**Requirement:** Nothing but an exact copy of the listing should appear in the response.

**Material provided:**
★ ★ ★ ★

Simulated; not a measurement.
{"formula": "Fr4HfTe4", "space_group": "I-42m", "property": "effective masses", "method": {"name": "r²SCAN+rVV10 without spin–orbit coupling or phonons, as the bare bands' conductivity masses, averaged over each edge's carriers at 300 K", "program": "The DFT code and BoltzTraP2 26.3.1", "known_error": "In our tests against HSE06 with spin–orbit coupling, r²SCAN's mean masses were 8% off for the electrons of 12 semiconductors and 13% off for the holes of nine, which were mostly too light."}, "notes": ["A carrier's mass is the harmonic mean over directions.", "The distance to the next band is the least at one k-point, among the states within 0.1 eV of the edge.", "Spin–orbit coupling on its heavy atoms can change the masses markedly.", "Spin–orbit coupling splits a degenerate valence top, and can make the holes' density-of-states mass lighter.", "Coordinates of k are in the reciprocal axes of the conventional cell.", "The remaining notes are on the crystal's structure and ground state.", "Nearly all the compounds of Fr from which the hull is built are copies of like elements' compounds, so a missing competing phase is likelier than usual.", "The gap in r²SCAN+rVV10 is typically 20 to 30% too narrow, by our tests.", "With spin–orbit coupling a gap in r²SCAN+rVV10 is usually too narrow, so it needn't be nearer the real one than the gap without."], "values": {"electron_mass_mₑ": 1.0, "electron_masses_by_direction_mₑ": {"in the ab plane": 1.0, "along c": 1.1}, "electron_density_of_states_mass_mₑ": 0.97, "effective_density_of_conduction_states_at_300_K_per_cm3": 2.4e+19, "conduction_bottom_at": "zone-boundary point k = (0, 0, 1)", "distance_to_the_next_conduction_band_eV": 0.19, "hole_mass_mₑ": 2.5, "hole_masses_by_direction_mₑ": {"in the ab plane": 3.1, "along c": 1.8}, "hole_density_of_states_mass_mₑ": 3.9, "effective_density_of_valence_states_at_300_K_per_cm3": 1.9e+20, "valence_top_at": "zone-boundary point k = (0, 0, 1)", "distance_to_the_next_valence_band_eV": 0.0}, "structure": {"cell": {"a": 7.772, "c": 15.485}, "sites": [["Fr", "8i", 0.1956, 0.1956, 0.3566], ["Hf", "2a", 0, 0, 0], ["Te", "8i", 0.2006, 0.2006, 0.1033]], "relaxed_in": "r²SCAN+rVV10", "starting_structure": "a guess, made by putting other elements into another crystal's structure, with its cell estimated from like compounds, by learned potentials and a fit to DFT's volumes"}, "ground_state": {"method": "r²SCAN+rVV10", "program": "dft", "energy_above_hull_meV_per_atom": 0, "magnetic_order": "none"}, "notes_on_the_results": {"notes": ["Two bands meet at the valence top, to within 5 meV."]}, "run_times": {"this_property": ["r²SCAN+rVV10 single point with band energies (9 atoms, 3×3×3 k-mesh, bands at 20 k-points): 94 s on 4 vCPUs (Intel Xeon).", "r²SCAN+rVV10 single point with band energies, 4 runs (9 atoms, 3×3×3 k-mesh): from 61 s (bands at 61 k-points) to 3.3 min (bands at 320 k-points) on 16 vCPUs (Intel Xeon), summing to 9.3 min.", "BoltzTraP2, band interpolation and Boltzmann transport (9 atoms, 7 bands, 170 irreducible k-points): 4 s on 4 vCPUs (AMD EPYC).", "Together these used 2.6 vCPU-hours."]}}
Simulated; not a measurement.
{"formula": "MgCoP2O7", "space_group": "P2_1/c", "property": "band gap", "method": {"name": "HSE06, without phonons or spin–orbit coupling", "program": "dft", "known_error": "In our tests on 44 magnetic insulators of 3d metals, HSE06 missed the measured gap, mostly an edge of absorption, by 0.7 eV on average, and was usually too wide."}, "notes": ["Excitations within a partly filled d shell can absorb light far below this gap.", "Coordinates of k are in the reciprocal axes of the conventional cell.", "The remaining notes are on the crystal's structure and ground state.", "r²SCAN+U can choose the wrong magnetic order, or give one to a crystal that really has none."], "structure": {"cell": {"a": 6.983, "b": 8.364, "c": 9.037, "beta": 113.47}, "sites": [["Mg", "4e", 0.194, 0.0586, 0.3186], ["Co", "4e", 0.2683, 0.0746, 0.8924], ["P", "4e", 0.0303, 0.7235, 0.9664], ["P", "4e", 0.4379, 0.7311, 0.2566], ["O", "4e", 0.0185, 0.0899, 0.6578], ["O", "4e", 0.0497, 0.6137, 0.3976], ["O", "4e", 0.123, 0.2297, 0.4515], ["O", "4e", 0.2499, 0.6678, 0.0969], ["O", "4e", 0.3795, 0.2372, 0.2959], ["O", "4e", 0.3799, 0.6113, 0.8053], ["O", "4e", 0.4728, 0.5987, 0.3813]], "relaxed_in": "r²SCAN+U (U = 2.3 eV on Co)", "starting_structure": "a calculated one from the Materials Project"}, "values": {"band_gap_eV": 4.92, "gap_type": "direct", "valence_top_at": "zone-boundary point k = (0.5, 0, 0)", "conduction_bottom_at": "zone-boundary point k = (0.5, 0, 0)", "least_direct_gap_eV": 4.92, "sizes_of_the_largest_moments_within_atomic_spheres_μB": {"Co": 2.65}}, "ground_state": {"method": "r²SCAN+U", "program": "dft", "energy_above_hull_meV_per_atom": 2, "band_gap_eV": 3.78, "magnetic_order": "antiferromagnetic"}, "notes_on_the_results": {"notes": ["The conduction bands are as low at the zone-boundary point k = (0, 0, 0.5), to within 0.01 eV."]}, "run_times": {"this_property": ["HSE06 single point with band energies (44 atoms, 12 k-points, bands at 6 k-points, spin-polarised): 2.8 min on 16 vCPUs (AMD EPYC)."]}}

★ ★ ★ ★

**Problem solution:**
Simulated; not a measurement.
{"formula": "Fr4HfTe4", "space_group": "I-42m", "property": "effective masses", "method": {"name": "r²SCAN+rVV10 without spin–orbit coupling or phonons, as the bare bands' conductivity masses, averaged over each edge's carriers at 300 K", "program": "The DFT code and BoltzTraP2 26.3.1", "known_error": "In our tests against HSE06 with spin–orbit coupling, r²SCAN's mean masses were 8% off for the electrons of 12 semiconductors and 13% off for the holes of nine, which were mostly too light."}, "notes": ["A carrier's mass is the harmonic mean over directions.", "The distance to the next band is the least at one k-point, among the states within 0.1 eV of the edge.", "Spin–orbit coupling on its heavy atoms can change the masses markedly.", "Spin–orbit coupling splits a degenerate valence top, and can make the holes' density-of-states mass lighter.", "Coordinates of k are in the reciprocal axes of the conventional cell.", "The remaining notes are on the crystal's structure and ground state.", "Nearly all the compounds of Fr from which the hull is built are copies of like elements' compounds, so a missing competing phase is likelier than usual.", "The gap in r²SCAN+rVV10 is typically 20 to 30% too narrow, by our tests.", "With spin–orbit coupling a gap in r²SCAN+rVV10 is usually too narrow, so it needn't be nearer the real one than the gap without."], "values": {"electron_mass_mₑ": 1.0, "electron_masses_by_direction_mₑ": {"in the ab plane": 1.0, "along c": 1.1}, "electron_density_of_states_mass_mₑ": 0.97, "effective_density_of_conduction_states_at_300_K_per_cm3": 2.4e+19, "conduction_bottom_at": "zone-boundary point k = (0, 0, 1)", "distance_to_the_next_conduction_band_eV": 0.19, "hole_mass_mₑ": 2.5, "hole_masses_by_direction_mₑ": {"in the ab plane": 3.1, "along c": 1.8}, "hole_density_of_states_mass_mₑ": 3.9, "effective_density_of_valence_states_at_300_K_per_cm3": 1.9e+20, "valence_top_at": "zone-boundary point k = (0, 0, 1)", "distance_to_the_next_valence_band_eV": 0.0}, "structure": {"cell": {"a": 7.772, "c": 15.485}, "sites": [["Fr", "8i", 0.1956, 0.1956, 0.3566], ["Hf", "2a", 0, 0, 0], ["Te", "8i", 0.2006, 0.2006, 0.1033]], "relaxed_in": "r²SCAN+rVV10", "starting_structure": "a guess, made by putting other elements into another crystal's structure, with its cell estimated from like compounds, by learned potentials and a fit to DFT's volumes"}, "ground_state": {"method": "r²SCAN+rVV10", "program": "dft", "energy_above_hull_meV_per_atom": 0, "magnetic_order": "none"}, "notes_on_the_results": {"notes": ["Two bands meet at the valence top, to within 5 meV."]}, "run_times": {"this_property": ["r²SCAN+rVV10 single point with band energies (9 atoms, 3×3×3 k-mesh, bands at 20 k-points): 94 s on 4 vCPUs (Intel Xeon).", "r²SCAN+rVV10 single point with band energies, 4 runs (9 atoms, 3×3×3 k-mesh): from 61 s (bands at 61 k-points) to 3.3 min (bands at 320 k-points) on 16 vCPUs (Intel Xeon), summing to 9.3 min.", "BoltzTraP2, band interpolation and Boltzmann transport (9 atoms, 7 bands, 170 irreducible k-points): 4 s on 4 vCPUs (AMD EPYC).", "Together these used 2.6 vCPU-hours."]}}
Simulated; not a measurement.
{"formula": "MgCoP2O7", "space_group": "P2_1/c", "property": "band gap", "method": {"name": "HSE06, without phonons or spin–orbit coupling", "program": "dft", "known_error": "In our tests on 44 magnetic insulators of 3d metals, HSE06 missed the measured gap, mostly an edge of absorption, by 0.7 eV on average, and was usually too wide."}, "notes": ["Excitations within a partly filled d shell can absorb light far below this gap.", "Coordinates of k are in the reciprocal axes of the conventional cell.", "The remaining notes are on the crystal's structure and ground state.", "r²SCAN+U can choose the wrong magnetic order, or give one to a crystal that really has none."], "structure": {"cell": {"a": 6.983, "b": 8.364, "c": 9.037, "beta": 113.47}, "sites": [["Mg", "4e", 0.194, 0.0586, 0.3186], ["Co", "4e", 0.2683, 0.0746, 0.8924], ["P", "4e", 0.0303, 0.7235, 0.9664], ["P", "4e", 0.4379, 0.7311, 0.2566], ["O", "4e", 0.0185, 0.0899, 0.6578], ["O", "4e", 0.0497, 0.6137, 0.3976], ["O", "4e", 0.123, 0.2297, 0.4515], ["O", "4e", 0.2499, 0.6678, 0.0969], ["O", "4e", 0.3795, 0.2372, 0.2959], ["O", "4e", 0.3799, 0.6113, 0.8053], ["O", "4e", 0.4728, 0.5987, 0.3813]], "relaxed_in": "r²SCAN+U (U = 2.3 eV on Co)", "starting_structure": "a calculated one from the Materials Project"}, "values": {"band_gap_eV": 4.92, "gap_type": "direct", "valence_top_at": "zone-boundary point k = (0.5, 0, 0)", "conduction_bottom_at": "zone-boundary point k = (0.5, 0, 0)", "least_direct_gap_eV": 4.92, "sizes_of_the_largest_moments_within_atomic_spheres_μB": {"Co": 2.65}}, "ground_state": {"method": "r²SCAN+U", "program": "dft", "energy_above_hull_meV_per_atom": 2, "band_gap_eV": 3.78, "magnetic_order": "antiferromagnetic"}, "notes_on_the_results": {"notes": ["The conduction bands are as low at the zone-boundary point k = (0, 0, 0.5), to within 0.01 eV."]}, "run_times": {"this_property": ["HSE06 single point with band energies (44 atoms, 12 k-points, bands at 6 k-points, spin-polarised): 2.8 min on 16 vCPUs (AMD EPYC)."]}}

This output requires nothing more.